■ **ASSIGNED TASK**
Look through the records below for the line holding "E_VBM 4.65 eV |". Write it out exactly, with each following line through the line holding "0.513 states/eV per atom |".

■ **SOURCE INFORMATION**
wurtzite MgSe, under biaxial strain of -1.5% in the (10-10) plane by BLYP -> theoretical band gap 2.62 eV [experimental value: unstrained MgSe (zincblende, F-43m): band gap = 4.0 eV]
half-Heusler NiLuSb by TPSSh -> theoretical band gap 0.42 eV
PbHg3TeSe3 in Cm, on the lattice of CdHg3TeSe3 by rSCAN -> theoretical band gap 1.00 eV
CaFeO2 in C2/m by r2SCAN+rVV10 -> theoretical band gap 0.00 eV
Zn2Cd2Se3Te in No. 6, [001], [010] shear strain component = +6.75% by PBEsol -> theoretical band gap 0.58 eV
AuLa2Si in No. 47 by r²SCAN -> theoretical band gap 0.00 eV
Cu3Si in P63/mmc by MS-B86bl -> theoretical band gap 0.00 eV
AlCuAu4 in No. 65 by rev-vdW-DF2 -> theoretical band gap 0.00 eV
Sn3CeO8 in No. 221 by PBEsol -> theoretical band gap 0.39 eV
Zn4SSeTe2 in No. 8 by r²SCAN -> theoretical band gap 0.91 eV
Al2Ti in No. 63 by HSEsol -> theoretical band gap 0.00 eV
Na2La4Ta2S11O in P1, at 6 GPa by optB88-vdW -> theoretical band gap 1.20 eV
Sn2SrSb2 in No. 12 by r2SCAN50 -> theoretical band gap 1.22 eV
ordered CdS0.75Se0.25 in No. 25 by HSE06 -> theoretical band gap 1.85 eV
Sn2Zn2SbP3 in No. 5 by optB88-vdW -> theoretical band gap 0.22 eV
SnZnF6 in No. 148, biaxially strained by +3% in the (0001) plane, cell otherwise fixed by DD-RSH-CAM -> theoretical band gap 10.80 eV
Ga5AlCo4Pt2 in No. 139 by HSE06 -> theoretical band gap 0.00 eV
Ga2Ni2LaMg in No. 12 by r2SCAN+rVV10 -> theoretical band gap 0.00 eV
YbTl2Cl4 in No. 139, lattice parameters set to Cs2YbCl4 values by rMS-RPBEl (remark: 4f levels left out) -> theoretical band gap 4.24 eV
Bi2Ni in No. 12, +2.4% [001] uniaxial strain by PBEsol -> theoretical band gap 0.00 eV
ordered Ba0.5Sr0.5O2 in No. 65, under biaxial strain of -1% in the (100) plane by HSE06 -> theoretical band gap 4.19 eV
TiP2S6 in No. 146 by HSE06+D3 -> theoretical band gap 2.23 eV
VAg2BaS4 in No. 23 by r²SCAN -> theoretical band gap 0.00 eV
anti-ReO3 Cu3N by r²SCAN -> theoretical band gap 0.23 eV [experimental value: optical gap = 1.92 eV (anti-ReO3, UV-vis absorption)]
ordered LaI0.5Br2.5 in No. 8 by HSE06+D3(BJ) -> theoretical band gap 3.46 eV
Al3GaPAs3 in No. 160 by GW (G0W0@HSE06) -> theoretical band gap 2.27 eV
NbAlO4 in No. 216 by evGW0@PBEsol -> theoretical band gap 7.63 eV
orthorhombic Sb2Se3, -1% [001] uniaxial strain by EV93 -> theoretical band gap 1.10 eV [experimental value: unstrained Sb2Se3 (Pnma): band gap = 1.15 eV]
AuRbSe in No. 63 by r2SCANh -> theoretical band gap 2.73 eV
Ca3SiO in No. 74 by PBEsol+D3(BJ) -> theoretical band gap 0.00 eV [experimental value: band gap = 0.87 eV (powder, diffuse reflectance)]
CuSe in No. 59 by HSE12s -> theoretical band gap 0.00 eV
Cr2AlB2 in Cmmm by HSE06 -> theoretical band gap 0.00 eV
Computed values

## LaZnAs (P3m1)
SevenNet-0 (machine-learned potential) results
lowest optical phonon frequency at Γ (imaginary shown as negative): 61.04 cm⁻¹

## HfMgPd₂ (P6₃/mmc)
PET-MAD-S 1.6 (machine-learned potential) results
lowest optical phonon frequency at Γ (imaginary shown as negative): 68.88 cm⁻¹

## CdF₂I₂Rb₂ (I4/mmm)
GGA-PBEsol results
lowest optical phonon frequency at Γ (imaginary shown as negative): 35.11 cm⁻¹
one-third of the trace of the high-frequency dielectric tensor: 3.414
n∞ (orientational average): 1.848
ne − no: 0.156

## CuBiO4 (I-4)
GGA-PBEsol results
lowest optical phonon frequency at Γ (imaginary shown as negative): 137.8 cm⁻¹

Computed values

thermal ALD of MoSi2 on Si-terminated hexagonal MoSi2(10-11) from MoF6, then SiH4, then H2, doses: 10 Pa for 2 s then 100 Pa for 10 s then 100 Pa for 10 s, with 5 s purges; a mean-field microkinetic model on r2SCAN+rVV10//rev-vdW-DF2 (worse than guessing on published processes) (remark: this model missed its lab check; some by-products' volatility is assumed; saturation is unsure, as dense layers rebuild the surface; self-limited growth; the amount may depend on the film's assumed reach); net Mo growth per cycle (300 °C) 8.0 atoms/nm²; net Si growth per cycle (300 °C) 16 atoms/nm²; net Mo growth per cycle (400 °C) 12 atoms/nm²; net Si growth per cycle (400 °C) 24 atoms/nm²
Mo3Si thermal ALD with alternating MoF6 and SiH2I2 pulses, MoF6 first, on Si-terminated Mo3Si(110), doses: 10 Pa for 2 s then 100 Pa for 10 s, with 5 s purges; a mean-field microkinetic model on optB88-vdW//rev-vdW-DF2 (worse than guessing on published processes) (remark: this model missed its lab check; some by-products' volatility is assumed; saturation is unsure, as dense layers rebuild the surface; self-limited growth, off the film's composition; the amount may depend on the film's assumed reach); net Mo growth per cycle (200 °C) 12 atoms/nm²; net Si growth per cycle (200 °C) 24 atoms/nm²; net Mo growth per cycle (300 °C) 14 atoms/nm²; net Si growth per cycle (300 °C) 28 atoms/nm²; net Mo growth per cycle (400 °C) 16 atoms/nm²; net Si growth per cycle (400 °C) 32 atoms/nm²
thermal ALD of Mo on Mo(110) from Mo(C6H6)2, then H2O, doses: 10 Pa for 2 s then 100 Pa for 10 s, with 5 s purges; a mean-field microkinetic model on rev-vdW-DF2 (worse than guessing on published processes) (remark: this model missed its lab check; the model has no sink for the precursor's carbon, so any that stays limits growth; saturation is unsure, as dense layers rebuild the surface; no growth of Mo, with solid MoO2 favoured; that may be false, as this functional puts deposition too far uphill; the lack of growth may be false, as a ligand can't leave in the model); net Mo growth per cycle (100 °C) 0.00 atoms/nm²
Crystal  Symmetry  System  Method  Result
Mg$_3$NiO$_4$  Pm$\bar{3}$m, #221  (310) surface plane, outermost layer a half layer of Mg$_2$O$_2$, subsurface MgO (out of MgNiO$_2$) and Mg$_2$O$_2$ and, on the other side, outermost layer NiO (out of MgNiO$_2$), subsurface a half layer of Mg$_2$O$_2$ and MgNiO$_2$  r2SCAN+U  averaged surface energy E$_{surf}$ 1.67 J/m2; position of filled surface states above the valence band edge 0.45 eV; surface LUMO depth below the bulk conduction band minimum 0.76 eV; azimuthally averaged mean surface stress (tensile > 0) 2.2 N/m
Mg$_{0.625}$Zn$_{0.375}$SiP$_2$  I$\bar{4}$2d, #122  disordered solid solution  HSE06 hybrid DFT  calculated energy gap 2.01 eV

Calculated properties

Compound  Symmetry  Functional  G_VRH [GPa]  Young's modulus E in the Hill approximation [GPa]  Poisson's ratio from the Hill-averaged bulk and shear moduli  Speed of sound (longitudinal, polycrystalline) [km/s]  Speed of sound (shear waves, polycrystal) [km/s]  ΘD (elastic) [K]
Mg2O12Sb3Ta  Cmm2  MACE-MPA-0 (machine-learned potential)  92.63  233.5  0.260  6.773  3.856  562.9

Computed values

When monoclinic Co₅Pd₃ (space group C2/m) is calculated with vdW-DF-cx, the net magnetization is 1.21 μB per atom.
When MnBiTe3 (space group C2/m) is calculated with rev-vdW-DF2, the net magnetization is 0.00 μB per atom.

...

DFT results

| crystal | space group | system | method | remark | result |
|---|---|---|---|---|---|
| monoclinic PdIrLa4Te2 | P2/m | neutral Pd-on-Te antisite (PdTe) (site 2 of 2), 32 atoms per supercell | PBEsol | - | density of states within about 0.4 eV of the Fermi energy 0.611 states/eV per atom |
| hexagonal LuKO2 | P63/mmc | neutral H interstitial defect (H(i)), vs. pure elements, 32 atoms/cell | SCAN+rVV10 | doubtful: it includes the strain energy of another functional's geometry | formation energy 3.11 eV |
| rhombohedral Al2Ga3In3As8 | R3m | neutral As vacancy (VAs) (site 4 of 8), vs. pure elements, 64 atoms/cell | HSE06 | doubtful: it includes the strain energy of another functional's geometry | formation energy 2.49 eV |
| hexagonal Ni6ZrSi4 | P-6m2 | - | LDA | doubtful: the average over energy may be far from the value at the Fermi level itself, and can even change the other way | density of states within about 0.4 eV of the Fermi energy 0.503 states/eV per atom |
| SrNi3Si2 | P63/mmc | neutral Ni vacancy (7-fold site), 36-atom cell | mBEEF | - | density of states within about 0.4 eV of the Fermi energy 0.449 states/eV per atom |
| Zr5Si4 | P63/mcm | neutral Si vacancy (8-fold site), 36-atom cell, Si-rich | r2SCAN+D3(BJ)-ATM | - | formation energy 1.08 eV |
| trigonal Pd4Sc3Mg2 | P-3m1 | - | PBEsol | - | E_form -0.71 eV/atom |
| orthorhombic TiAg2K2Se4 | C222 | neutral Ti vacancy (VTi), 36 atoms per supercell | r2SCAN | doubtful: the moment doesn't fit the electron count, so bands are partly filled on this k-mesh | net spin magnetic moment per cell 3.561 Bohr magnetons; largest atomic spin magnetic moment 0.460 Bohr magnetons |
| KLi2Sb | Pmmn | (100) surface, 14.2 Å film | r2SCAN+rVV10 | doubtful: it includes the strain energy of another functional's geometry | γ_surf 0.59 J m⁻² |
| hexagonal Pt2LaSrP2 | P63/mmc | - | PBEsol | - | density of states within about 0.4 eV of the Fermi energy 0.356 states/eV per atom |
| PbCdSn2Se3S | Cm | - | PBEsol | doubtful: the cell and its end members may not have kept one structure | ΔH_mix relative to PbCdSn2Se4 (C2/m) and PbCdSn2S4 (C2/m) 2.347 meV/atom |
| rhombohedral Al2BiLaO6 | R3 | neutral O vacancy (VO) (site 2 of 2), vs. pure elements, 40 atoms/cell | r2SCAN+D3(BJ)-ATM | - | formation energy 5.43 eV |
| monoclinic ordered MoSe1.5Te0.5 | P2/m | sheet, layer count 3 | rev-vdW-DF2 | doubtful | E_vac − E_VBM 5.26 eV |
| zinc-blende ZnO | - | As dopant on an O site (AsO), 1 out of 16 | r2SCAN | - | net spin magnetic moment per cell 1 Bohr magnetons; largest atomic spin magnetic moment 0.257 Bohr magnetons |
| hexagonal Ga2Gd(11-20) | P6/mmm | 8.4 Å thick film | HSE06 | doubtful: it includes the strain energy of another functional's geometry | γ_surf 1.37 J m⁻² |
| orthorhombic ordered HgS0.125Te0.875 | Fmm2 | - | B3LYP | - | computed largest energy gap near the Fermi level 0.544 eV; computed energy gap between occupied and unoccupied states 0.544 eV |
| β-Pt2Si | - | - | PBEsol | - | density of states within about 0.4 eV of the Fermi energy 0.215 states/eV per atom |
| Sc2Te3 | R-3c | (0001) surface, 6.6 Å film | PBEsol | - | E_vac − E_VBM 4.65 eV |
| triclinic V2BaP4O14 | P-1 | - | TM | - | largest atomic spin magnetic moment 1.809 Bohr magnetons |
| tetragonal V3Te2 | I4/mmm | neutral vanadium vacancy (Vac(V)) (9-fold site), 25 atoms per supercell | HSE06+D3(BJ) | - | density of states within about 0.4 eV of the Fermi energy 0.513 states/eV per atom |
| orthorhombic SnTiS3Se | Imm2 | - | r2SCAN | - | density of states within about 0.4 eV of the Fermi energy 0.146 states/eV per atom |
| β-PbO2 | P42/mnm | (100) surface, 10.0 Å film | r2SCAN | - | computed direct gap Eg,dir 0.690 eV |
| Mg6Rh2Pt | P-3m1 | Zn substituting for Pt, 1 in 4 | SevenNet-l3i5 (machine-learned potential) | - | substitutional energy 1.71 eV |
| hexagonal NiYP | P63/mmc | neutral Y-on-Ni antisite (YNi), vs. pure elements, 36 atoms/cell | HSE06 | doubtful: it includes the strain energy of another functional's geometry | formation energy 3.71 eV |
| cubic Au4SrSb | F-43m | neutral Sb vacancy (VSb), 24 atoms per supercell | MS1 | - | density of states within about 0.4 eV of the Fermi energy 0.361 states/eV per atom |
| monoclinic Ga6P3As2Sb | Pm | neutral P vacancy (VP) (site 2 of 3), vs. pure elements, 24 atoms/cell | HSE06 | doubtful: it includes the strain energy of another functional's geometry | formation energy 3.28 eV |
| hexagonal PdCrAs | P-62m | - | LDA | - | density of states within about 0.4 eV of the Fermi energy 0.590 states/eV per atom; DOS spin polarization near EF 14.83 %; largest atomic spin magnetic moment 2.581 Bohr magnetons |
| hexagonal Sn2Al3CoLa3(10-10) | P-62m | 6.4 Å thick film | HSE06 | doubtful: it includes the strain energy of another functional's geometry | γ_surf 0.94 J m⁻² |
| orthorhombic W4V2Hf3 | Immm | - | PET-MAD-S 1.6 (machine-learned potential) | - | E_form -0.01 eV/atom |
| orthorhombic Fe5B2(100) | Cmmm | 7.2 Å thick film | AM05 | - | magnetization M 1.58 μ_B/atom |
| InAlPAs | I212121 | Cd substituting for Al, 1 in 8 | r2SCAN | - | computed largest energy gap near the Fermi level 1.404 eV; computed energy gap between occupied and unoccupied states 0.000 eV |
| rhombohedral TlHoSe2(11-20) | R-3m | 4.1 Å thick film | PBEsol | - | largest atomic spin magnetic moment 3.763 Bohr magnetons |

...

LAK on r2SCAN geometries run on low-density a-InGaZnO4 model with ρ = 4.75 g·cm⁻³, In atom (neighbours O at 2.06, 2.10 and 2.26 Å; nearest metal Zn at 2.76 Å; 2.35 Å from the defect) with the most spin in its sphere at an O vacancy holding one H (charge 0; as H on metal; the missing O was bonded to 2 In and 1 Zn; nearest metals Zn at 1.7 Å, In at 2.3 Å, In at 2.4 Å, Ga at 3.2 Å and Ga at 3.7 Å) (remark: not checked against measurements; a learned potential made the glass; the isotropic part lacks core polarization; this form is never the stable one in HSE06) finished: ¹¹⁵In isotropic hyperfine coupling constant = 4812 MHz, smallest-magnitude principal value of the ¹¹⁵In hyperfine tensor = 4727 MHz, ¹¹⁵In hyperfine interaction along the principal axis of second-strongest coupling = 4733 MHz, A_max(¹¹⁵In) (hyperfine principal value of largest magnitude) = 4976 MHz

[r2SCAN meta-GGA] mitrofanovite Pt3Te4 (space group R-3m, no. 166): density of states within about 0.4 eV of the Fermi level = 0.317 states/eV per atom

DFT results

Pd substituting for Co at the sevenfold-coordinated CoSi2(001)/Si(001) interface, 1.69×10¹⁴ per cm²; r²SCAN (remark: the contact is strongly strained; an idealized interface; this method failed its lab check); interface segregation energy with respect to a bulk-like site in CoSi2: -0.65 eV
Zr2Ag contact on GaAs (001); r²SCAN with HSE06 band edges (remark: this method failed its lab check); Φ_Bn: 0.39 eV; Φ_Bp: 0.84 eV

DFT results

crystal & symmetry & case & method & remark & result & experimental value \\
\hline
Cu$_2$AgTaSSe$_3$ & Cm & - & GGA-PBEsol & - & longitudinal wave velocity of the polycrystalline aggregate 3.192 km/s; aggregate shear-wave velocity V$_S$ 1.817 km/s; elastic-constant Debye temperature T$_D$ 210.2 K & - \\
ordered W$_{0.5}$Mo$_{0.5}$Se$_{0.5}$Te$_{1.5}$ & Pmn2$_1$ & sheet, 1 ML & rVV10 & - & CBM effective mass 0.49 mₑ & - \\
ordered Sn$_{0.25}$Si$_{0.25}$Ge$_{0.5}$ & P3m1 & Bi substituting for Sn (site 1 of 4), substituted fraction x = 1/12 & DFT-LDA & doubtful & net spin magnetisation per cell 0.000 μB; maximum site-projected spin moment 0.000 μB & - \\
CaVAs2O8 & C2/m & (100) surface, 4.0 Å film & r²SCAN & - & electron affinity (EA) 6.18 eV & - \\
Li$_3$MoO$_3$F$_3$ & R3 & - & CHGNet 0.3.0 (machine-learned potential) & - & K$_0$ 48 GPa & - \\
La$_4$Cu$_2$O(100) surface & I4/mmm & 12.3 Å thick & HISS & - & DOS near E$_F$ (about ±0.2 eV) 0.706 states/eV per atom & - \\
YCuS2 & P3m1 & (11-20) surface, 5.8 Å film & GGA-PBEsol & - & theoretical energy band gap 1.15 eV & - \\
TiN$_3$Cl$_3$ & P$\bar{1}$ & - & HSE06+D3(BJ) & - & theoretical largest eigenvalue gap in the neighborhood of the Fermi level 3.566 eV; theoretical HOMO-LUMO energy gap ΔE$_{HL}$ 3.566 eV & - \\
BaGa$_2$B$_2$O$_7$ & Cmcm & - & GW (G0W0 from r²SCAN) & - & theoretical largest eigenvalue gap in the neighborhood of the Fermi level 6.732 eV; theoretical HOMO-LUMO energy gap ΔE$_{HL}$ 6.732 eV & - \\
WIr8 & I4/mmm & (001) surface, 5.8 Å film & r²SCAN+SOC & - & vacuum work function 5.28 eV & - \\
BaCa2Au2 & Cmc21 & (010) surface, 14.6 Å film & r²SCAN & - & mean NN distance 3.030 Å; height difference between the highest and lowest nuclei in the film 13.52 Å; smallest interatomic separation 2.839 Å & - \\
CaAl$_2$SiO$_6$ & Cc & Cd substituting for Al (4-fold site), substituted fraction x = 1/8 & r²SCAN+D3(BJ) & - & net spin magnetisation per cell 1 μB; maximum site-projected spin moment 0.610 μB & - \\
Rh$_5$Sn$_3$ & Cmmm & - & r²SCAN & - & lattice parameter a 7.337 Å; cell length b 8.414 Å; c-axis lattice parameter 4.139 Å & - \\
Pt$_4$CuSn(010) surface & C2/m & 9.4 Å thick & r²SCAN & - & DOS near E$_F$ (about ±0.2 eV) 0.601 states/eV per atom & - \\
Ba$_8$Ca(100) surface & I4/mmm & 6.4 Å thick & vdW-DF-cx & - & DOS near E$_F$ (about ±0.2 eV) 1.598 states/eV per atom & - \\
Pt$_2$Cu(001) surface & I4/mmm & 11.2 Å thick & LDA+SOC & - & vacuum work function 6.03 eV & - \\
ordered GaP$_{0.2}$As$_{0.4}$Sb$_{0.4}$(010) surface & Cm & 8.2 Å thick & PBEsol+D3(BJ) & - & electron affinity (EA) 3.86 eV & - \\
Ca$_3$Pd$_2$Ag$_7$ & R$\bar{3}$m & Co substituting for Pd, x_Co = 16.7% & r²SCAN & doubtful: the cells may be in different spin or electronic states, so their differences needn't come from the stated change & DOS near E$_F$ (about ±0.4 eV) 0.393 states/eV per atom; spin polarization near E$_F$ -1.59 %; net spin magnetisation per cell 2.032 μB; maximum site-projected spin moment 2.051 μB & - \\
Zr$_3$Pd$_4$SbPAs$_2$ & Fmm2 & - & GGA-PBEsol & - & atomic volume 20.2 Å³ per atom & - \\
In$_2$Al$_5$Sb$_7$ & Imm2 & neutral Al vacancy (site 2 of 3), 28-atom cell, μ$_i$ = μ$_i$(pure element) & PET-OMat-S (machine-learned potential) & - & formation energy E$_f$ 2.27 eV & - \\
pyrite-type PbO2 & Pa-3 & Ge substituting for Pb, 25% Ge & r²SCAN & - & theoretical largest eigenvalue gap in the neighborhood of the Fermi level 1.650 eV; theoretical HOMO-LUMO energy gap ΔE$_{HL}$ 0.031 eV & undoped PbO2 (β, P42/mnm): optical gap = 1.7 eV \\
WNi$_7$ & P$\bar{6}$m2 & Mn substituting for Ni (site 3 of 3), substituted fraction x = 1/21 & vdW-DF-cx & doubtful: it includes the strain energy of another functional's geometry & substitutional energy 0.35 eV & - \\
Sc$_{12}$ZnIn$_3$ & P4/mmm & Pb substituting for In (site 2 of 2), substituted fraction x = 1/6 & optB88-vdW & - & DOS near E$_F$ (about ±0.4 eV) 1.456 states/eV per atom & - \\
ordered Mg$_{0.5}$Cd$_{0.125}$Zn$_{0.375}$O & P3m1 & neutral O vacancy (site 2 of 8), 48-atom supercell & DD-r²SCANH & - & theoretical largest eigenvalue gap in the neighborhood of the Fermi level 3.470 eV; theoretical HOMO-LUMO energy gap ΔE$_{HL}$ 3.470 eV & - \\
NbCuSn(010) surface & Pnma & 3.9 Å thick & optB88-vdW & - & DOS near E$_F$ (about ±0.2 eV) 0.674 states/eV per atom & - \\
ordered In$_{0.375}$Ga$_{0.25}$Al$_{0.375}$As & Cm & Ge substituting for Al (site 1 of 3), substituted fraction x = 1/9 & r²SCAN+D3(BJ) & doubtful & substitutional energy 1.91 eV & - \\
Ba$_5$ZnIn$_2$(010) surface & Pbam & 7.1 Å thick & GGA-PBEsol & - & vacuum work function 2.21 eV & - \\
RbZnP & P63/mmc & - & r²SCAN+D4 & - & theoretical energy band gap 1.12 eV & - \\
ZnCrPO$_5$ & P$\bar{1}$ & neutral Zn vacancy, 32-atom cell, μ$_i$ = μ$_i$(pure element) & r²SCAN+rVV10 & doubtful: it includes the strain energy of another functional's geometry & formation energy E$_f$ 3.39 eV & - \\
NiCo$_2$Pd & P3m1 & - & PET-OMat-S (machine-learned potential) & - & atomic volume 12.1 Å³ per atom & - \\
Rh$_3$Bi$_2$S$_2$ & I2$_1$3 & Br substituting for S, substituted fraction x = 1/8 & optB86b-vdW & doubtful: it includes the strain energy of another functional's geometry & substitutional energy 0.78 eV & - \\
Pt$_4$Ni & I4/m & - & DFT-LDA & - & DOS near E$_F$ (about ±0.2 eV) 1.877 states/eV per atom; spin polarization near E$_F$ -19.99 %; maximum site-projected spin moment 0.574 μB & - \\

■ **REPLY TO THE TASK**
| Sc2Te3 | R-3c | (0001) surface, 6.6 Å film | PBEsol | - | E_vac − E_VBM 4.65 eV |
| triclinic V2BaP4O14 | P-1 | - | TM | - | largest atomic spin magnetic moment 1.809 Bohr magnetons |
| tetragonal V3Te2 | I4/mmm | neutral vanadium vacancy (Vac(V)) (9-fold site), 25 atoms per supercell | HSE06+D3(BJ) | - | density of states within about 0.4 eV of the Fermi energy 0.513 states/eV per atom |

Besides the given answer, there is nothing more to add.